I hope in all my years of living I never forget the breathtaking beauty, simple stillness, and undeniable peace that made up Community 2. I could sit here for hours talking about the perfect landscape and its picturesque beauty, but that wouldn't even begin to scratch the surface on why visiting this community meant so much to me. It was during our 5 day stay in this community that the Lord so graciously showed me what it was like to walk in true freedom in His Spirit. He took me to the very end of myself, where I had nothing left to offer in my own strength, and asked me to step aside and let Him work. And you know what? I did and it was the most free and joyful I have felt in a really, really long time.
As a team, we have been learning a lot about the Holy Spirit. I grew up in the church, so I thought my surface level understandings and definition of who the Holy Spirit is was enough. Little did I know, there was so much more for me to discover. At the beginning of our time in Community 2, I sat in a lot of head knowledge. I was digging deep into Scripture and learning so much about God and what a surrendered life to the Spirit was supposed to look like. It was all great stuff, but I soon grew weary. I was asking myself questions like “Have I ever really walked in the Spirit? What is this freedom Romans 8 keeps talking about? and Would God really choose me, a sinful and messy human, to have His spirit dwell in?” Man, praise Him for not keeping me in that spot for too long. He quickly took all of my head knowledge and turned it into heart knowledge.
I am knocked to my knees when I think about what I experienced in that little brown and blue school. It was a rainy Friday afternoon when I stepped into the classroom and was immediately hit with my own insufficiencies. I knew I would not be able to muster up the right amount of joy, strength, endurance and Bible knowledge to lead those kids that day. For as long as I can remember, I have always relied on myself to lead. He, in all His goodness and patience, chose this day to humble me and break me to a point where only He could pick up the pieces. That day is just a perfect blur of pure joy and peace as I allowed Him to dwell in me and use me to teach so many sweet kiddos about Him and His peace. Wow yes. That is it my people. That is what this whole thing is about.

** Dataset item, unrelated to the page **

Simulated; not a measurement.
{"formula": "Ag2VF6", "space_group": "P4_2/mnm", "property": "altermagnetism and spin splitting", "method": {"name": "r²SCAN+U (U = 1 eV on V)", "program": "dft", "known_error": "Its classing of a given order agreed with a second analysis for all 137 antiferromagnets in our tests, and r²SCAN overstated the largest splitting by 40% in the one metal that we set against photoemission (Yang et al., arXiv:2405.12575)."}, "notes": ["These values belong to the calculated collinear order, which may well not be the real one, and another order would have others.", "A mean splitting is over a k-mesh with points where symmetry allows no splitting, which in our tests made it typically 5% too low, and can hide most of a small one.", "The remaining notes are on the crystal's structure and ground state.", "In our tests on five chlorides and bromides, the gap in r²SCAN with a U was up to 1.5 eV too narrow. We have tested no fluoride, whose gap may be several eV too narrow.", "r²SCAN+U can choose the wrong magnetic order, or give one to a crystal that really has none.", "A U can give moments to a compound with one d electron that really has none, as it does the metal SrVO₃, and VO₂, whose ions really pair."], "caution": "Some of these results are doubtful; see the notes after them.", "structure": {"cell": {"a": 5.137, "c": 10.299}, "sites": [["Ag", "4e", 0, 0, 0.3385], ["V", "2a", 0, 0, 0], ["F", "4f", 0.2487, 0.2487, 0], ["F", "8j", 0.3218, 0.3218, 0.3678]], "relaxed_in": "r²SCAN+U (U = 1 eV on V)", "starting_structure": "a calculated one from the Open Quantum Materials Database"}, "values": {"is_altermagnet": true, "largest_spin_moment_within_a_sphere_μB": 0.79, "wave_type": "d", "mean_splitting_in_the_top_1_eV_of_filled_states_eV": 0.017, "mean_splitting_in_the_bottom_1_eV_of_empty_states_eV": 0.01, "largest_splitting_in_those_filled_states_eV": 0.177, "is_clearly_below_other_sorts_of_order": false, "best_other_order_less_best_altermagnet_meV_per_magnetic_atom": 0.1}, "ground_state": {"method": "r²SCAN+U", "program": "dft", "energy_above_hull_meV_per_atom": 8, "magnetic_order": "antiferromagnetic", "kind_of_order_is_decided_in_this_method": false}, "notes_on_the_results": {"notes": ["In the calculated order, spins are parallel out to 5.14 Å, and opposed in all of the V–V pairs at 6.30 Å and in none at 7.26 Å. The real crystal's pattern can be another.", "It is an altermagnet, of d-wave type. No translation or inversion takes one spin's atoms to the other's, but a fourfold screw rotation does. So the two spins' bands are split, with a sign that changes across two surfaces through Γ. Of the orders that were searched, the best that isn't an altermagnet lies within 0.5 meV per V of it, which is too close to rank. That compares the best order of each sort on the structure and k-points of the search's rougher runs, and so leaves out what each gains by relaxing. An order that alternates from cell to cell is no altermagnet. For each of the 5 distinct ways to double the cell, the one that is most like this order was also run, with no atom moved from this order's own relaxed structure. The lowest of those, which alternates across the (001) planes, lies within 0.5 meV per V of it, which is too close to rank. The energy that is given for the best other order counts the lowest of the doubled cells too.", "The splittings leave out spin–orbit coupling, and are between each band and the same band of the other spin at its k-point. The largest splitting found in the top 1 eV of the filled states is 0.18 eV, between −0.90 and −0.72 eV from the valence top, at a point near k = (0.38, 0.33, 0.44). Bands are paired in order of energy, which understates a splitting where they cross. Here k is in the reciprocal axes of the conventional cell.", "The remaining notes are on the crystal's structure and ground state.", "The crystal lies 8 meV per atom above another structure of this formula, one from our own calculations in space group P-1.", "The magnetic order is undecided, since the lowest states are too close to rank with confidence.", "The gap depends on the order: in r²SCAN+U and on the same k-points, another state, with a net moment of 1.0 μB per formula unit, has a gap that is 0.08 eV narrower."]}, "run_times": {"this_property": ["r²SCAN+U single point (18 atoms, 64 k-points, spin-polarised): 23 s on 4 vCPUs (AMD EPYC).", "r²SCAN+U single point, 5 runs (36 atoms, 32 k-points, spin-polarised): 17 to 22 s each on 16 vCPUs (AMD EPYC), summing to 96 s.", "Together these used 27 vCPU-minutes."]}}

Romans 8:11 tells me, “If the spirit of Him who raised Jesus from the dead dwells in you, he who raised Christ Jesus from the dead will also give life to your mortal bodies through his spirit who dwells in you.” And I think for the first time I let the weight of what that passage says flood every part of my being.
His Spirit is Power, His Spirit is Holy, and His Spirit chooses you and me. Can you even believe that? I know I sure can’t, but I am striving to live every day of my life wrapped in this Truth.